Referring to the water crisis in Maharashtra's Latur district, he stressed the need for "comprehensive" thinking for water management over the next 10 years and pitched for storage of water, especially underground reserve, to avoid evaporation of the limited resource. "Although we have monsoon for a period of 90 days every year, it is only 30-35 days when we receive rainfall actually.
So we have to bear this is in mind and focus on storing water.
"We will also have to think in a very comprehensive manner about supply-demand combination. Latur has emerged as an example from which we can learn," he said.
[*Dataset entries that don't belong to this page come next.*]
Output of a DFT surrogate for real and hypothetical materials

| Crystal | Space group | Functional | Result |
|---|---|---|---|
| ordered AgSn0.5Ge0.5S2 | Pmn2_1 | ML-r2SCAN+rVV10 | vibrational free energy F_vib at T = 600 K -180 meV/atom |
| Ir3Zn5 | Cmmm | ML-r2SCAN | solar absorptance α_s (opaque) 40.3 % |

crystal; symmetry; theory; imaginary dielectric function ε2 (interband only) at 1 eV
Mg4Sc2Al9Cr3; Imm2; ML-r2SCAN; 44.7
Mg5Pd4Ag4; I4/m; ML-r2SCAN; 28.8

Q: What does ML-RPBE give for the (100) surface of TaTc2As7 [Fmm2]?
A: The adsorption energy of H by RPBE is -0.06 eV.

compound	method	remark	Schottky barrier to the conduction band [eV]
TaNi3 on BAs(001)	ML-r2SCAN with HSE06 band edges	this method failed a lab check	1.38
V3Ge–GaN(0001) interface	ML-r2SCAN with HSE06 band edges	this method failed a lab check	0.50
Zr2Pd–ZnO(10-10) interface	ML-r2SCAN with HSE06 band edges	this method failed a lab check	-0.25
VNi2–CdSe(000-1) interface	ML-r2SCAN with HSE06 band edges	this method failed a lab check	0.23
AuCu3–4H-SiC(000-1) interface	ML-r2SCAN with HSE06 band edges	this method failed a lab check	1.39
Fe2P–Si(001) interface	ML-r2SCAN with HSE06 band edges	this method failed a lab check	0.49
LaSi–6H-SiC(0001) interface	ML-r2SCAN with HSE06 band edges	this method failed a lab check	0.75
Nb3Te on 3C-SiC(001)	ML-r2SCAN with HSE06 band edges	this method failed a lab check	0.39
YRh5–SiGe(110) interface	ML-r2SCAN with HSE06 band edges	this method failed a lab check	0.75
AuSb2–AlP(001) interface	ML-r2SCAN with HSE06 band edges	this method failed a lab check	0.82
TiSe–ZnTe(001) interface	ML-r2SCAN with HSE06 band edges	this method failed a lab check	1.40
Ti4P3–ZnSe(110) interface	ML-r2SCAN with HSE06 band edges	this method failed a lab check	0.73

Estimates, from a fitted model

Columns: ML-estimated modulus of elasticity [GPa]; ML-estimated ΔH_f [eV per atom]
MoCuBa2O6: 147, -2.4
ZrTe0.08S0.92Se: 58, -1.6
Cu2Ga0.04Ge0.96Se3: 56, -0.30
Fe0.97Ni0.03: 198, 0.01
Hf3K2HN3O3 (space group Cmcm, No. 63): 155, -2.2
H13P4Br3N10: 24.6, -0.47
Mn0.04Cr0.96N0.97: 424, -0.71
V2HfS7: 48.2, -1.1
In4Ti4HfN: 165, -0.63
Ta2.29Ti5.71O0.02: 75, -0.03
Ta1.18Mn1.82: 250, -0.17
RhTeSi (space group P2_1/c, No. 14): 189, -0.53
Zr0.9Y0.1O1.926 (space group Fm-3m, No. 225): 225, -3.8
La2SiTe7Cl2O19: 61, -1.9
Gd3Mg: 52, -0.12
Nb1.98N0.02SnC: 216, -0.51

# Approximate values from a learned model for possibly hypothetical materials (not first-principles results)

## amorphous Sb37As44Te19
ML-DFT-HSE06 results
remark: a learned potential made the glass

Latur district in Maharashtra's Marathwada region has been witnessing acute water crisis and local authorities there have imposed prohibitory orders under Section 144 of CrPC near water sources in view of possibility of violence given the current grim situation. What raises concern is that water stock in 91 major reservoirs in the country has dipped to 24 percent of their total storage capacity, the government had said recently.
According to the Union Water Resources Ministry, only 37.92 billion cubic metre (BCM) of stock was available across these reservoirs for the week ending 7 April. The stock is 31 percent less than the corresponding period last year. These reservoirs have a total storage capacity of 157.799 BCM.